Student: Is there a perfect time to break from the sweetness of teacher? Won’t this be known and happen naturally, just like the end of a one-on-one practice interview, or dokusan, when the bubbling energy has settled and it’s time to get up and walk out the door?

Michael: It can look that way. As I’ve seen it, it’s totally unique to each relationship. Sometimes it can be filled with pain or even anger.

Student: Anger? Really? Because we realize that we’ll never awaken?

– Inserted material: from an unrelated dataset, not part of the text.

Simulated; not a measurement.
{"formula": "C2H6KN4O4P", "space_group": "Fdd2", "property": "Bader charges", "method": {"name": "r²SCAN+rVV10, with Bader's analysis of the density", "program": "our DFT code", "known_error": "In our tests on over 100 crystals, our DFT code's and VASP's mean charges of an element differed by 0.01 e in the median, and by about 0.3 e at most, in perchlorates, where our DFT code's match a calculation with all the electrons."}, "notes": ["Sites are numbered by element in the order of the structure's list, and are given only where an element's atoms differ by 0.05 e or more.", "A Bader charge is not an oxidation state: in a salt it's usually smaller, and in an alloy it also counts how the atoms share the space.", "Our own script averages the atoms' charges, and gives any maximum of the density on a bond between two like atoms of a non-metal or metalloid to those atoms.", "The remaining notes are on the crystal's structure and ground state.", "The gap in r²SCAN+rVV10 is typically 20 to 30% too narrow, by our tests."], "structure": {"cell": {"a": 10.336, "b": 12.542, "c": 10.842}, "sites": [["K", "8a", 0, 0, -0.0043], ["C", "16b", 0.0821, 0.1377, 0.7138], ["P", "8a", 0, 0, 0.3133], ["O", "16b", 0.0178, 0.3607, 0.28], ["O", "16b", 0.032, 0.1003, 0.245], ["N", "16b", 0.0981, 0.2987, 0.9497], ["N", "16b", 0.1219, 0.2288, 0.6562], ["H", "16b", 0.0281, 0.2941, 0.8848], ["H", "16b", 0.0669, 0.2939, 0.679], ["H", "16b", 0.1132, 0.4796, 0.2327]], "relaxed_in": "r²SCAN+rVV10", "starting_structure": "a calculated one from the Materials Project"}, "values": {"mean_charges_e": {"K": 0.9, "C": 2.01, "P": 3.77, "O": -1.42, "N": -1.49, "H": 0.49}, "charges_of_unlike_sites_e": {"O1": -1.29, "O2": -1.55, "N1": -1.33, "N2": -1.64}, "mean_basin_volumes_Å3": {"K": 20.2, "C": 4.1, "P": 3.2, "O": 16.9, "N": 15.3, "H": 2.5}}, "ground_state": {"method": "r²SCAN+rVV10", "program": "our DFT code", "energy_above_hull_meV_per_atom": 30, "magnetic_order": "none"}, "run_times": {"this_property": ["Our DFT code, r²SCAN+rVV10 single point with Bader charges (36 atoms, 5×5×5 k-mesh): 34 s on 16 vCPUs (AMD EPYC)."]}}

Michael: No. We’ll all awaken eventually. The trick is to do so before we die. But seriously, seeing through any kind of attraction to its end can be difficult. It’s easy to equate it to what romantic break-ups can be like, even though the teacher-student relationship doesn’t fall into that category. There is trust and a special kind of intimacy that develops. Once the student evolves past the attraction to all of their projections of sacredness that they’ve put on the teacher, the break-up usually ensues. Sometimes this split is a thing of beauty, sometimes it’s not.

Student: How is there a seeing through the attraction for the Sacred? I’m not sure how that would look. Does the seeing through having anything to do with thinking there is something outside to bring inside?

Michael: The sacred always shows itself through the lens that we, ourselves, grind. As we grow spiritually, so does our clarity. This clarity allows for us to see our teachers as reflections of our deepest longings. Not that we necessarily want to be just like them, but that we’ve allowed our trust in them to point us towards a truth that we know exists within us. As this process comes to a fruition, and the refinements allow for a kind of finishing to occur, we see the sacred interiority of ourselves as not separate from our teacher. This inclusivity simply points us in a new direction; usually away from the teacher.

Student: This goes for me, too, obviously.

Michael: Let’s hope. There is no greater reward for me than to watch you guys grow past me. It’s like a parent dropping their kids off at college and watching them graduate all at once, I assume. For the record, I’m not sure what our break will look like, but I’m also not anticipating that when it comes it’ll be anything other than perfect… kinda’ like seeing through anything that is sacred.

Student: If there’s any sadness in relation to this, is that an indicator that something is not being seen clearly?

Michael: Is there sadness moving from 3rd to 4th grade? College to work? Any graduation is a rebirth where we bring along what we’ve gone past. It’s just that in this process of maturation, of evolution, we use muscles that we aren’t used to using. Sadness? Who knows? Maybe. Excitement and wonder? Yeah, probably. And yes, it’s a homecoming: the deepest kind. It’s an authentic return to an opening to the teacher-as-Self. In a paradoxical spiritual twist, however, there’s no return at all since we’ve never technically left what the teacher has been pointing out all along. In this way the teacher has both always been there and never been there. The teacher and the student have always been “just this.”